Elana Schor has a helpful roundup of a recent Brookings event on improving federal support for Metropolitan Planning Organizations and, even more important, improving the extent to which the federal relationship with MPOs actually supports good planning. This is an important element of dealing with the climate issue. The built environment evolves slowly over time so it’s difficult to get large short-term emissions reductions through better land use, but by the same token it’s absolutely essential to meeting long-term targets in an economically viable way.

Michael McKeever, executive director of the SACOG, and Peter McLaughlin, a commissioner of Minnesota’s Hennepin County, agreed that the upcoming congressional climate change bill is essential to achieving land use reform.

If the climate bill “does some fairly simple things and requires … high quality [MPO planning] to be done as a pre-condition of getting federal funds,” local development can become a more transparent and rational process, McKeever said.
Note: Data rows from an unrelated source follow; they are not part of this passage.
Simulation summary

Hf2TiVO8 [Imm2] by TPSS (remark: doubtful: it includes the strain energy of another functional's geometry) -> ΔE_mix vs. I41md HfVO4 and I41md HfTiO4 11.77 meV atom⁻¹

DFT results

Within GGA-PBEsol, Cd5MgS4Se2 (Cm, monoclinic) is found to have a cell volume per atom of 25.5 A^3/atom.
AgInO4Sn (I-4, tetragonal) was studied in rVV10, where its cell volume per atom equals 18.7 A^3/atom.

Computed values

[DFT (r2SCAN)] cubic perovskite SrNbO3 (211) (No. 221): E_vac − EF = 2.9 eV
[DFT (r2SCAN)] half-Heusler ScPtSb (F-43m), (110) surface: E_vac − EF = 3.9 eV
[DFT (r2SCAN)] orthorhombic Ta3NiB3 (130) (No. 63), no spin: E_vac − EF = 4.5 eV
[DFT (r2SCAN)] orthorhombic Fe7Ni5 (201) (No. 65): E_vac − EF = 4.9 eV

Calculated properties

* cubic BN (F-43m, #216), Sn on the B site, charge +1: r2SCAN distance from Sn to N (the 4 nearest N) 1.89 Å, stretching force constant between Sn and N (the 4 nearest N) 29.0 eV/Å²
compound & symmetry & system & method & remark & result & observed \\
\hline
RbKO6 & No. 12 & - & PBEsol & - & volume 17 Å³/atom & - \\
Si3C2Ge & No. 8 & - & LDA & - & volume 13 Å³/atom & - \\
ScGeSbTe4 & No. 160 & +1.5% (0001) biaxial strain & rVV10 & without LO-TO splitting & maximum zone-center phonon frequency (no LO-TO splitting) 215 cm-1 & - \\
Pb4SeTe3 & P4/mmm & -1.5% biaxial strain in the (110) plane & PBEsol & - & strain energy 6.337 meV atom⁻¹; mean in-plane normal stress in the tension-positive convention -2.193 GPa & - \\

Legislators, recognizing this, included language to that effect in the original Waxman-Markey bill. But it wound up getting stripped out. Now it’s back in the Kerry-Boxer draft, but the U.S. Senate is generally less friendly than the House to sound urban planning and land use policy so one should be nervous that it will be removed again. However, with these kind of relatively low-profile issues things like preference intensity make a great deal of difference. If Senators get word that their offices are being contacted by people who are interested in something as obscure as MPO planning, that would get noticed. Of course as a DC resident I’m not allowed to be represented in the governing bodies of the United States of America so I can’t contact anyone.